REQUIREMENT 1: List every person named in the perf sampling email.
REQUIREMENT 2: According to the perf sampling email, what would the tracepoint placed in perf_event_overflow() be called?
REQUIREMENT 3: In one or two sentences, explain why the perf sampling email says that injecting BPF at event->overflow_handler "has 0 overhead".

Re: [PATCH v2 1/3] perf/core: Add a tracepoint for perf sampling

From: Brendan Gregg
Date: Fri Aug 05 2016 - 00:42:35 EST


On Thu, Aug 4, 2016 at 6:43 PM, Alexei Starovoitov
<alexei.starovoitov@xxxxxxxxx> wrote:
> On Thu, Aug 04, 2016 at 04:28:53PM +0200, Peter Zijlstra wrote:
>> On Wed, Aug 03, 2016 at 11:57:05AM -0700, Brendan Gregg wrote:
>>
>> > As for pmu tracepoints: if I were to instrument it (although I wasn't
>> > planning to), I'd put a tracepoint in perf_event_overflow() called
>> > "perf:perf_overflow", with the same arguments. That could then be used
>> > for all PMU overflow events, without needing to add specific
>> > tracepoints.
>>
>> Could we not teach BPF to replace event->overflow_handler and inject
>> itself there?
>>
>> We don't currently have nice interfaces for doing that, but it should be
>> possible to do I think. We already have the indirect function call, so
>> injecting ourself there has 0 overhead.

Sounds like a good idea, especially for things like struct
file_operations so that we can statically instrument file system
read/writes with zero non-enabled overhead, and not worry about high
frequency workloads (>10M events/sec).

DATA PROVIDED:
{"r²SCAN+rVV10": 3.73, "HSE06-D3(BJ)": 4.21}, "band_edges_from_the_vacuum_eV": {"r²SCAN+rVV10": {"highest_filled": -4.25, "lowest_empty": -0.52}, "HSE06-D3(BJ)": {"highest_filled": -4.84, "lowest_empty": -0.63}}, "dipole_e_Å": 0.76}, {"state": "the arriving gas", "is": "a molecule of HfC₁₄H₂₀O", "lengths_Å": {"Hf160–C187": 2.26}, "stiff_vibrations_per_cm": [1444, 1447, 2994, 3063, 3070], "bonded_neighbours_Å": {"Hf160": "O192 1.93, 11 C at 2.26 to 2.56", "C187": "H189 1.09, H190 1.09, H188 1.10, Hf160 2.26"}, "bader_charges_e": {"Hf160": 2.27, "C187": -0.44}, "homo_lumo_gap_eV": {"r²SCAN+rVV10": 4.43, "HSE06-D3(BJ)": 5.23}}, {"state": "the adsorbed complex", "is": "a minimum off the path, the lowest that was found with the gas whole, which may lie at another site", "energy_eV": -0.77, "lengths_Å": {"Hf160–C187": 2.26, "H188–H155": 2.07, "Hf160–H147": 3.27}, "bonded_neighbours_Å": {"H147": "N143 1.01", "H155": "N152 1.01", "Hf160": "O192 1.92, 11 C at 2.26 to 2.55", "C187": "H190 1.10, H188 1.10, H189 1.10, Hf160 2.26", "H188": "C187 1.10"}, "bader_charges_e": {"H147": 0.39, "H155": 0.39, "Hf160": 2.27, "C187": -0.44, "H188": -0.04, "sum over the atoms from the gas": 0.0}, "gap_eV": {"r²SCAN+rVV10": 3.2, "HSE06-D3(BJ)": 3.98}, "dipole_e_Å": 0.9}, {"state": "the path's start", "is": "a minimum", "energy_eV": -0.52, "lengths_Å": {"H147–C187": 2.87, "Hf160–N143": 4.11, "N143–H147": 1.01, "Hf160–C187": 2.26, "Hf160–N134": 5.77}}, {"state": "saddle 1", "is": "a saddle", "energy_eV": 0.2, "lengths_Å": {"H147–C187": 2.23, "Hf160–N143": 2.6, "N143–H147": 1.02, "Hf160–C187": 2.3, "Hf160–N134": 5.17}, "angles_deg": {"N143–H147–C187": 116, "Hf160–C187–H147": 77, "H147–N143–Hf160": 91, "C187–Hf160–N143": 70}, "imaginary_wavenumber_per_cm": 31, "bonded_neighbours_Å": {"N134": "H137 1.01, H140 1.01, Si86 1.72", "N143": "H147 1.02, H149 1.02, Si89 1.77, Hf160 2.60", "H147": "N143 1.02", "Hf160": "O192 1.98, 9 C at 2.30 to 2.81, N143 2.60", "C187": "H190 1.10, H189 1.10, H188 1.10, Hf160 2.30"}, "bader_charges_e": {"N134": -1.6, "N143": -1.56, "H147": 0.37, "Hf160": 2.34, "C187": -0.43}, "gap_eV": {"r²SCAN+rVV10": 3.4, "HSE06-D3(BJ)": 4.3}, "dipole_e_Å": 0.29, "other_bonds_since_the_reactants": "Hf160–C174 and Hf160–C175 parted"}, {"state": "intermediate 1", "is": "a minimum", "energy_eV": 0.16, "lengths_Å": {"H147–C187": 2.19, "Hf160–N143": 2.43, "N143–H147": 1.02, "Hf160–C187": 2.32, "Hf160–N134": 5.05}, "other_bonds_since_the_reactants": "Hf160–C174, Hf160–C175 and Hf160–C179 parted"}, {"state": "saddle 2", "is": "a saddle", "energy_eV": 0.79, "lengths_Å": {"H147–C187": 1.42, "Hf160–N143": 2.23, "N143–H147": 1.3, "Hf160–C187": 2.59, "Hf160–N134": 4.95}, "angles_deg": {"N143–H147–C187": 171, "Hf160–C187–H147": 54, "H147–N143–Hf160": 67, "C187–Hf160–N143": 68}, "imaginary_wavenumber_per_cm": 1248, "bonded_neighbours_Å": {"N134": "H137 1.01, H140 1.01, Si86 1.72", "N143": "H149 1.03, H147 1.30, Si89 1.75, Hf160 2.23", "H147": "N143 1.30, Hf160 2.09", "Hf160": "O192 1.92, H147 2.09, N143 2.23, 8 C at 2.38 to 2.82", "C187": "H190 1.09, H188 1.09, H189 1.10, Hf160 2.59"}, "bader_charges_e": {"N134": -1.59, "N143": -1.75, "H147": 0.36, "Hf160": 2.38, "C187": -0.44}, "gap_eV": {"r²SCAN+rVV10": 3.28, "HSE06-D3(BJ)": 4.13}, "dipole_e_Å": 0.34, "other_bonds_since_the_reactants": "Hf160–C174, Hf160–C175 and Hf160–C179 parted"}, {"state": "the path's end", "is": "a minimum", "energy_eV": -1.34, "lengths_Å": {"H147–C187": 1.09, "Hf160–N143": 2.1, "N143–H147": 5.56, "Hf160–C187": 5.67, "Hf160–N134": 4.97}, "bonded_neighbours_Å": {"N134": "H137 1.01, H140 1.01, Si86 1.72", "N143": "H149 1.03, Si89 1.73, Hf160 2.10", "H147": "C187 1.09", "Hf160": "O192 1.95, N143 2.10, 10 C at 2.48 to 2.60", "C187": "H188 1.09, H147 1.09, H189 1.09, H190 1.09"}, "bader_charges_e": {"N134": -1.6, "N143": -1.81, "H147": 0.0, "Hf160": 2.37, "C187": 0.0}, "gap_eV": {"r²SCAN+rVV10": 3.5, "HSE06-D3(BJ)": 4.16}, "dipole_e_Å": 0.77}, {"state": "the surface after the step", "is": "a minimum", "lengths_Å": {"Hf160–N143": 2.1, "Hf160–N134": 4.97}, "stiff_vibrations_per_cm": [1550, 3281, 3493, 3618], "bonded_neighbours_Å": {"N134": "H137 1.01, H140 1.01, Si86 1.72", "N143": "H149 1.03, Si89 1.73, Hf160 2.10", "Hf160": "O192 1.95, N143 2.10, 10 C at 2.48 to 2.60"}, "bader_charges_e": {"N134": -1.6, "N143": -1.81, "Hf160": 2.37}, "gap_eV": {"r²SCAN+rVV10": 3.49, "HSE06-D3(BJ)": 4.2}, "band_edges_from_the_vacuum_eV": {"r²SCAN+rVV10": {"highest_filled": -4.22, "lowest_empty": -0.73}, "HSE06-D3(BJ)": {"highest_filled": -4.8, "lowest_empty": -0.61}}, "dipole_e_Å": 0.78}, {"state": "the leaving gas", "is": "a molecule of CH₄", "lengths_Å": {"H147–C187": 1.09}, "bonded_neighbours_Å": {"H147": "C187 1.09", "C187": "H190 1.09, H147 1.09, H188 1.09, H189 1.09"}, "bader_charges_e": {"H147": 0.0, "C187": 0.02}, "homo_lumo_gap_eV": {"r²SCAN+rVV10": 9.74, "HSE06-D3(BJ)": 10.18}}]}, "structures": {"about": "Positions in Å of the reacting groups and the atoms that hold them, with the vacuum along +z. The minima and saddles are r²SCAN+rVV10's.", "the path's start": "Si86 1.54 9.81 13.03; Si89 3.90 11.62 13.02; N134 2.09 8.95 14.43; H137 1.95 9.45 15.30; H140 1.79 7.99 14.51; N143 4.36 12.54 14.40; H147 4.02 12.24 15.30; H149 5.33 12.81 14.46; Hf160 3.67 12.78 18.44; C161 1.82 11.52 19.62; C162 2.87 10.58 19.38; C163 3.64 9.82 20.41; C164 2.95 10.39 17.98; C165 2.00 11.23 17.36; C166 1.30 11.93 18.38; H167 1.51 11.86 20.59; H168 3.54 10.27 21.40; H169 4.71 9.77 20.17; H170 3.28 8.79 20.48; H171 3.65 9.75 17.47; H172 1.86 11.34 16.29; H173 0.51 12.65 18.22; C174 5.48 13.42 20.07; C175 5.33 14.55 19.23; C176 6.33 15.07 18.25; C177 4.03 15.07 19.47; C178 3.40 14.28 20.45; C179 4.30 13.25 20.82; H180 6.35 12.78 20.10; H181 7.09 14.32 18.03; H182 6.84 15.96 18.64; H183 5.86 15.35 17.30; H184 3.60 15.93 18.97; H185 2.40 14.43 20.84; H186 4.12 12.48 21.55; C187 2.79 14.24 16.96; H188 3.54 14.96 16.63; H189 2.43 13.73 16.06; H190 1.95 14.80 17.38; C191 6.24 11.38 17.01; O192 5.16 12.16 17.39; H193 7.11 11.57 17.65; H194 6.52 11.60 15.97; H195 6.00 10.31 17.07", "saddle 1": "Si86 1.54 9.80 13.03; Si89 3.90 11.60 13.04; N134 2.06 8.91 14.40; H137 1.93 9.35 15.30; H140 1.77 7.94 14.42; N143 4.56 12.36 14.50; H147 4.31 13.34 14.48; H149 5.57 12.37 14.37; Hf160 4.76 12.41 17.10; C161 3.37 11.27 18.89; C162 4.16 10.26 18.27; C163 5.17 9.39 18.94; C164 3.73 10.16 16.93; C165 2.69 11.09 16.72; C166 2.45 11.77 17.93; H167 3.44 11.59 19.91; H168 5.85 9.95 19.58; H169 5.76 8.84 18.20; H170 4.67 8.65 19.58; H171 4.15 9.49 16.19; H172 2.23 11.31 15.76; H173 1.75 12.57 18.09; C174 7.30 13.15 19.10; C175 7.27 14.21 18.18; C176 8.45 14.78 17.46; C177 5.94 14.65 18.07; C178 5.14 13.85 18.94; C179 6.00 12.91 19.56; H180 8.18 12.58 19.37; H181 9.32 14.12 17.53; H182 8.75 15.75 17.88; H183 8.25 14.94 16.40; H184 5.60 15.49 17.48; H185 4.13 14.08 19.25; H186 5.72 12.19 20.31; C187 3.49 14.20 16.38; H188 4.05 14.90 15.75; H189 2.61 13.88 15.81; H190 3.12 14.79 17.22; C191 7.62 11.08 16.84; O192 6.47 11.73 16.38; H193 8.39 11.81 17.12; H194 8.03 10.43 16.07; H195 7.42 10.47 17.74", "saddle 2": "Si86 1.54 9.80 13.03; Si89 3.93 11.59 13.09; N134 2.03 8.88 14.40; H137 1.81 9.28 15.30; H140 1.74 7.91 14.36; N143 4.62 12.32 14.52; H147 4.04 13.25 15.21; H149 5.50 12.73 14.19; Hf160 4.96 12.12 16.71; C161 3.76 11.23 18.74; C162 4.39 10.13 18.10; C163 5.45 9.25 18.67; C164 3.77 9.98 16.83; C165 2.76 10.98 16.71; C166 2.76 11.74 17.89; H167 4.02 11.60 19.72; H168 6.15 9.82 19.28; H169 6.01 8.75 17.88; H170 5.01 8.48 19.30; H171 4.03 9.25 16.08; H172 2.19 11.18 15.82; H173 2.14 12.60 18.10; C174 7.85 13.38 18.85; C175 7.75 14.24 17.72; C176 8.92 14.88 17.03; C177 6.40 14.43 17.44; C178 5.63 13.67 18.39; C179 6.57 13.03 19.26; H180 8.77 13.02 19.28; H181 9.78 14.20 16.98; H182 9.24 15.77 17.57; H183 8.68 15.17 16.01; H184 5.99 15.11 16.70; H185 4.65 13.97 18.74; H186 6.33 12.40 20.10; C187 3.51 14.18 16.14; H188 3.85 15.07 15.59; H189 2.45 14.03 15.91; H190 3.55 14.45 17.19; C191 7.97 10.85 16.86; O192 6.70 11.32 16.54; H193 8.66 11.69 17.01; H194 8.36 10.23 16.05; H195 7.96 10.27 17.79", "the path's end": "Si86 1.53 9.79 13.01; Si89 3.92 11.60 13.11; N134 2.00 8.83 14.36; H137 1.77 9.18 15.27; H140 1.73 7.86 14.27; N143 4.44 12.41 14.55; H147 0.00 15.27 16.28; H149 5.30 12.90 14.27; Hf160 4.59 12.41 16.64; C161 3.45 11.19 18.58; C162 4.21 10.20 17.93; C163 5.31 9.39 18.52; C164 3.70 10.06 16.62; C165 2.59 10.94 16.48; C166 2.43 11.63 17.69; H167 3.60 11.54 19.59; H168 5.87 9.95 19.27; H169 6.00 9.04 17.76; H170 4.90 8.50 19.02; H171 4.08 9.39 15.86; H172 2.04 11.11 15.56; H173 1.68 12.38 17.90; C174 5.11 14.19 18.46; C175 5.77 14.64 17.29; C176 7.25 14.81 17.16; C177 4.78 14.91 16.32; C178 3.51 14.66 16.90; C179 3.72 14.25 18.23; H180 5.60 13.88 19.37; H181 7.78 14.12 17.81; H182 7.54 15.83 17.45; H183 7.58 14.65 16.14; H184 4.96 15.28 15.32; H185 2.55 14.78 16.42; H186 2.95 13.99 18.95; C187 -0.23 15.32 17.34; H188 0.67 15.59 17.89; H189 -0.99 16.07 17.51; H190 -0.59 14.35 17.68; C191 7.63 11.40 17.35; O192 6.43 11.80 16.78; H193 8.46 12.04 17.03; H194 7.89 10.37 17.06; H195 7.59 11.43 18.45"}, "run_times": ["search for the step's paths with the learned potential PET-MAD and D3(BJ) (195 atoms): 15,082 s on 16 vCPUs (AMD EPYC).", "first guesses at the step's saddles with the learned potential PET-MAD and D3(BJ) (195 atoms): 1,239 s on 16 vCPUs (AMD EPYC).", "searches for saddles and their ends with a learned potential, and not DFT, 3 runs (195 atoms): 45 to 499 s each on one shared H100.", "turning groups about their bonds, with no energies: 4 s on 4 vCPUs (AMD EPYC).", "relaxations with a learned potential, and not DFT, 2 runs (190 to 195 atoms): 39 to 85 s each on one shared H100.", "checks of the proposed structures with the learned potential PET-MAD and D3(BJ), 2 runs (195 atoms): 106 to 1,837 s each on 8 vCPUs (AMD EPYC).", "r²SCAN+rVV10 relaxation in our DFT code, with the learned potential PET-MAD choosing the steps, 10 runs (159 to 195 atoms): 55 to 382 s each on 16 vCPUs (AMD EPYC, Intel Xeon).", "r²SCAN+rVV10 single point in our DFT code, with a search for lower electronic states, 15 runs (159 to 195 atoms): 110 to 241 s each on 16 vCPUs (AMD EPYC, Intel Xeon).", "r²SCAN+rVV10 relaxation of a molecule in our DFT code, with the learned potential PET-MAD choosing the steps (36 atoms): 151 s on 16 vCPUs (AMD EPYC).", "r²SCAN+rVV10 single point of a molecule in our DFT code, with a search for lower electronic states (36 atoms): 60 s on 16 vCPUs (AMD EPYC).", "r²SCAN+rVV10 search for saddles and their ends in our DFT code, with the learned potential PET-MAD choosing the steps, 3 runs (195 atoms): 1,768 to 2,805 s each on 16 vCPUs (AMD EPYC).", "search for the lowest product with the learned potential PET-MAD and D3(BJ) (195 atoms): 1,079 s on 16 vCPUs (AMD EPYC).", "r²SCAN+rVV10 relaxation of a molecule in our DFT code, with the learned potential PET-MAD choosing the steps, 2 runs (5 atoms): 16 to 48 s each on 8 vCPUs (AMD EPYC, Intel Xeon).", "r²SCAN+rVV10 single point of a molecule in our DFT code, with a search for lower electronic states, 2 runs (5 atoms): 24 to 47 s each on 8 vCPUs (AMD EPYC, Intel Xeon).", "rev-vdW-DF2 single point in our DFT code, with a search for lower electronic states, 2 runs (159 to 190 atoms): 43 to 176 s each on 16 vCPUs (AMD EPYC, Intel Xeon).", "RPBE single point in our DFT code, with a search for lower electronic states, 2 runs (159 to 190 atoms): 31 to 60 s each on 16 vCPUs (AMD EPYC).", "HSE06-D3(BJ) single point in our DFT code, with a search for lower electronic states (190 atoms): 20 s on one H200.", "ωB97M-V single point in our DFT code, with a search for lower electronic states, 2 runs (159 to 190 atoms): 26 to 30 s each on one H200.", "rev-vdW-DF2 single point of a molecule in our DFT code, with a search for lower electronic states (36 atoms): 38 s on 16 vCPUs (AMD EPYC).", "RPBE single point of a molecule in our DFT code, with a search for lower electronic states (36 atoms): 26 s on 16 vCPUs (AMD EPYC).", "HSE06-D3(BJ) single point of a molecule in our DFT code, with a search for lower electronic states (36 atoms): 12 s on one H200.", "ωB97M-V single point of a molecule in our DFT code, with a search for lower electronic states (36 atoms): 20 s on one H200.", "rev-vdW-DF2 single point of a molecule in our DFT code, with a search for lower electronic states (5 atoms): 19 s on 8 vCPUs (AMD EPYC).", "RPBE single point of a molecule in our DFT code, with a search for lower electronic states (5 atoms): 10 s on 8 vCPUs (AMD EPYC).", "HSE06-D3(BJ) single point of a molecule in our DFT code, with a search for lower electronic states (5 atoms): 17 s on 8 vCPUs (AMD EPYC).", "ωB97M-V single point of a molecule in our DFT code, with a search for lower electronic states (5 atoms): 50 s on 8 vCPUs (AMD EPYC).", "HSE06-D3(BJ) single point in our DFT code, with a search for lower electronic states (159 atoms): 17 s on one H100.", "rev-vdW-DF2 single points on 5 structures in our DFT code, with a search for lower electronic states (195 atoms): 513 s on 16 vCPUs (AMD EPYC).", "RPBE single points on 5 structures in our DFT code, with a search for lower electronic states (195 atoms): 355 s on 16 vCPUs (AMD EPYC).", "HSE06-D3(BJ) single points on 5 structures in our DFT code, with a search for lower electronic states (195 atoms): 79 s on one H200.", "ωB97M-V single points on 5 structures in our DFT code, with a search for lower electronic states (195 atoms): 184 s on one H200.", "r²SCAN+rVV10 force constants by finite differences in our DFT code, 7 runs (36 to 195 atoms): 378 to 1,295 s each on 16 vCPUs (AMD EPYC, Intel Xeon).", "r²SCAN+rVV10 force constants by finite differences in our DFT code (5 atoms): 90 s on 8 vCPUs (AMD EPYC)."]}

TASK ANSWER 1:
- Brendan Gregg
- Alexei Starovoitov
- Peter Zijlstra

TASK ANSWER 2: "perf:perf_overflow"

TASK ANSWER 3: The indirect function call is already there, so injecting at that point has 0 overhead.